WASHINGTON, George. Letter signed ("G:o Washington") to Army Clothier General John Moylan, Head-Quarters, Newburgh, 3 August 1782. 3 pages, folio, docketed on page 4, a few spots, mostly marginal, slight tears at fold intersections, otherwise in good condition.
"THE EMBARRASSMENTS OF THE PUBLICK FOR WANT OF MONEY": AN ANGRY WASHINGTON WARNS OF "VERY PERNICIOUS EFFECTS" IF NECESSARY SUPPLIES ARE NOT FURNISHED TO HIS ARMY
A letter which vividly illustrates Washington's unremitting efforts on behalf of his men (some of whom had served for as long as seven years), a concern that included even seemingly minor shortages that distressed his troops and undermined their morale. He acknowledges "the embarrassments of the Publick for want of money," but is clearly incensed to learn that most of his men--in camp on the Hudson--still had only a single shirt to wear: "By the last Inspection Returns of the Army, I find, that the Men in general are possessed of but one Shirt each, and that in a short time they will be totally destitute of the necessary Article, unless a Supply is immediately provided. I wish therefore to fix your Attention immovably to this Subject. Let every Exertion be used, and every resource be tried, for procuring such a Supply of Shirts that two may be issued to every Soldier at the next Delivery, which must be as early as possible."
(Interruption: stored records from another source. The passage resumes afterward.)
Estimates, from a fitted model

Columns: ML-estimated band gap energy [eV]; ML-estimated thermal conductivity [W/m·K]; ML-estimated enthalpy of formation [eV/atom]; ML-estimated Debye temperature [K]
Sc3S2O2: 2.43 8 -3.0 510
In3SmS6: 1.11 1.0 -1.1 270
Nb2Tl2.4In0.6CuSe12: 0.89 0.69 -0.50 170
NaSb3Mo2O12 (R-3c): 3.02 1.8 -1.8 320
KScS2O6: 5.55 2.3 -2.2 350
Fe0.01Co0.99SbSe4: 0.82 1.9 -0.29 220
K2CuAl3Se6: 2.58 0.8 -1.2 220
Ba3Dy1.4Y0.6P4S16: 3.30 0.9 -1.4 250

Estimates, from a fitted model

# ML-estimated band gap [eV]; ML-estimated polycrystalline bulk modulus [gigapascals]; ML-estimated low-frequency dielectric constant; ML-estimated mean atomic volume [Å³]
AgHg0.4Zn1.6GaSe4 | 1.48 57 10.5 23.9
hexagonal CsCdCO3Cl (P-6m2) | 4.72 47.6 10.4 18.25
In0.89Ni0.11TaO4 | 4.50 204 23.4 11.86
CdAg2Br4 | 3.08 19.3 7.4 28.4
Ba2Hg0.01Zn0.19B2Se5.2 | 2.59 28.5 9.9 26.7
Fe0.2Al1.8O3 | 4.18 226 10.7 9.25
Ba2NCl | 2.01 43.2 28.1 27.5
RbPb2Cl0.29Br4.71 | 3.50 15.2 24.6 32.2
PbTe0.9Se0.1 | 0.26 42.0 380 32.8
Tm2Zr2O7 | 4.79 169 34.1 12.87
Pd(BrO3)2 | 1.83 19.6 5.8 15.00
Li0.94Na0.06H2BrO | 5.95 24.0 8.3 13.27
Rb9Bi13Se24 | 0.81 33.2 48.1 31.9
BaCa2TeO6 | 4.18 115 14.7 14.24
CsTiAg2O6 | 1.94 53 12.3 16.33
NdPO3 | 5.11 105 13.0 13.44
Sr2NiAs2 | 0.38 52 15.7 25.0
Ba2YAlTe5 | 1.46 32.3 14.9 35.0
Sm1.98Y0.02S3 | 2.62 84 20.3 22.7
Gd0.05Lu0.95LaO3 | 5.62 153 27.5 14.76
Zn0.6Hg0.4Te | 0.86 45.8 13.8 30.0
Ga4Bi3S10 | 1.84 33.9 21.9 23.8
Rb6In6Sn2Se22Si3 | 2.30 19.6 9.2 31.2
Hf4GeP4S12 | 1.89 34.7 13.6 22.5
AgHoGeS4 | 2.54 53 12.4 22.0
CsPb0.92Ba0.08CO3Cl | 4.07 24.4 15.0 20.9
Te0.4S0.6 | 1.69 15.8 16.7 27.0
Sr2TaSb3 | 0.48 41.4 17.2 31.8
CsVWO6 | 2.72 56 15.8 16.26
BiSeCl0.59I0.41 | 1.33 26.4 39.2 29.4
NaVCu3Te4 | 0.96 27.6 9.7 25.8
CeV2SO9 | 2.27 66 9.5 13.46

Estimates from a network trained on simulations for real and hypothetical materials (not first-principles results).

Q: What does ML-HSE06 give for N incorporated on the O sublattice in CaSn(VO4)2 in C2/c, monoclinic (remark: further charges may be stable)?
A: The transition level above valence band (+1/0) is 1.53 eV.

Q: What does ML-RPBE give for the (0 1 0) SrPtSn2 surface in Cmcm, orthorhombic?
A: The adsorption energy of CO by RPBE is -0.39 eV.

Machine-learning estimates:

formula  space group  functional  result
tetragonal Cd₇P₁₀  P4₂/m  ML-r²SCAN shifted to the HSE06 gap  Δn at 589 nm 0.165
monoclinic ordered Hg₀.₅Cd₀.₅ReO₄  C2/m  ML-r²SCAN+rVV10 shifted to the HSE06 gap  refractive index extrapolated to infinite wavelength 1.97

Predictions of a model fitted to DFT (not calculations)

glassy Ga–Bi–O (22.4 at.% Ga, 17.6 at.% Bi and 60 at.% O) was studied in ML-r2SCAN+rVV10 (remark: a learned potential made the glass), where its formation energy per atom (E_form) equals -1.68 eV/atom.

glassy La–Al–O–N (23.4 at.% La, 21.6 at.% Al, 29.7 at.% O and 25.3 at.% N) was studied in ML-r2SCAN+rVV10 (remark: a learned potential made the glass), where its formation energy per atom (E_form) equals -2.50 eV/atom.

orthorhombic Pd2B (101) on a trigonal GeO2 (10-10) substrate was studied in ML-r2SCAN+rVV10 with HSE06 band edges (remark: this method failed a lab check), where its electron barrier height equals 1.84 eV.

ML Bi2Te3 in contact with Rh (110) was studied in ML-r2SCAN+rVV10 with HSE06 band edges (remark: this method failed a lab check), where its electron barrier height equals -0.48 eV.

Ta5Si3 on AlN(10-10) was studied in ML-r2SCAN with HSE06 band edges (remark: this method failed a lab check), where its electron barrier height equals 2.50 eV.

a Ga3Pt5(221) slab in #65 was studied in ML-r²SCAN, where its r²SCAN adsorption energy of H equals -0.57 eV.

Cmce Ba5Sb4(100) on Pnma ThSe2(001) was studied in ML-r2SCAN+rVV10 with HSE06 band edges, where its valence band offset ΔEv (positive if lower in ThSe2) equals 0.63 eV.

Within ML-r2SCAN+rVV10, glassy GaGeSi (atomic ratio Ga:Ge:Si = 18:35:47) (remark: a learned potential made the glass) is found to have a ρ of 4.46 g/cc.

GaAs0.5Sb0.5/In0.1875Ga0.8125As on Si0.71875Ge0.1875Sn0.09375(001) was studied in ML-HSE06+SOC (remark: this method failed a lab check), where its valence band offset ΔEv (positive if lower in In0.1875Ga0.8125As) equals 0.55 eV.

Within ML-r2SCAN+U, Mo7Ba24SeO48 in #53 is found to have a mh* of 8.7 mₑ.

an Y4Ca5Ge10(104) slab in #38 was studied in ML-r²SCAN, where its work function φ equals 3.53 eV.

Within an ML model of the study of a defect (r2SCAN+rVV10, against HSE06's band edges), a substitutional C impurity at the N site in ordered HfNI0.5Br0.5 in #11 (remark: further charges may be stable) is found to have a defect formation energy for a midgap Fermi level, minimized over the allowed atomic chemical potentials of 1.72 eV.

Hf3Rb4GeI4Cl14 in #6 was studied in ML-r2SCAN+rVV10, where its predicted band gap Eg equals 3.10 eV.

Ni on Co's site in SrCo2O4 in Pnma was studied in ML-r2SCAN with HSE06 band edges (remark: further charges may be stable), where its (0/1−) defect level above the top of the valence band equals 1.78 eV.

ordered Rb0.125Na0.875HgSBr in #25 was studied in ML-r2SCAN+rVV10, where its ΔEf equals -0.98 eV/atom.

Within ML-HSE06, a substitutional Sr impurity at the Ag site in Ag2SO3 in #14 (remark: further charges may be stable) is found to have a (1+/0) defect level above the top of the valence band of 2.66 eV.

the CaZrO3–CaTiO3 heterointerface on BaTiO3(001) was studied in an ML model of a dielectric-dependent hybrid+SOC (remark: this method failed a lab check), where its conduction band offset ΔEc (positive if lower in CaZrO3) equals -1.89 eV.

glassy GeTeS (atomic ratio Ge:Te:S = 58:35:7) was studied in ML-r2SCAN+rVV10 (remark: a learned potential made the glass), where its Young's modulus E equals 37.4 GPa.

Ru (0001) bonded to Ti-ended CaTiO3 (010) (orthorhombic perovskite structure) was studied in ML-r2SCAN+rVV10 (remark: this method failed a lab check), where its work of separation equals 1.87 J/m².

Within ML-r2SCAN+rVV10, La4AsTe3 in #166 is found to have a predicted band gap Eg of 0.00 eV.

Within ML-r2SCAN+U, a Na2Ca6Zn8H3Sn15BO45(110) slab in #1 is found to have a surface energy of 1.12 J/m².

Within ML-r²SCAN, a Mo2TiC2(10-110) slab in #166 is found to have a surface energy of 2.14 J/m².

Gd10Lu5P9 in R3m was studied in ML-HSE06, where its predicted band gap Eg equals 0.00 eV.

WCu3O5 in #7 was studied in ML-HSE06, where its electronic contribution to the dielectric constant equals 6.87.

"This is not only essential necessary for the Comfort of the Troops, but will be found eventually the most substantial and best Oeconomy. The Difficulty, of attaining Supplies and the Embarrassments of the Publick for Want of Money are generally known and considered; but should it notwithstanding be discovered by the Army that any of the States had in possession a Quantity of Linen suitable for Shirts, and that no efforts were made to obtain it for the Publick, it will probably excite great uneasiness, and may be attended with very pernicious Effects, especially when the Men find themselves exceedingly distressed for Want of a single Shirt. This you will represent to those who are competent to have the Business put in a Train of Negotiation, if they should judge proper and you will inform me of the Result."
Lastly, he adds: "I must again urge that the Remainder of the Hunting Shirts [buckskins?] should be sent on without Delay...or the Season proper for wearing them, will have elapsed." Published in Fitzpatrick 24:457-458. For Moylan's 7 August response, see Library of Congress, Washington Papers online.
Washington's pointed comments here on the "pernicious effects" of the neglect of his Army was brought home the following spring. In March 1783, a sizeable number of army officers, aggrieved at continuing shortages and unpaid salaries, circulated the infamous Newburgh Addresses. Only Washington's personal intervention at the last minute was able to avert outright mutiny.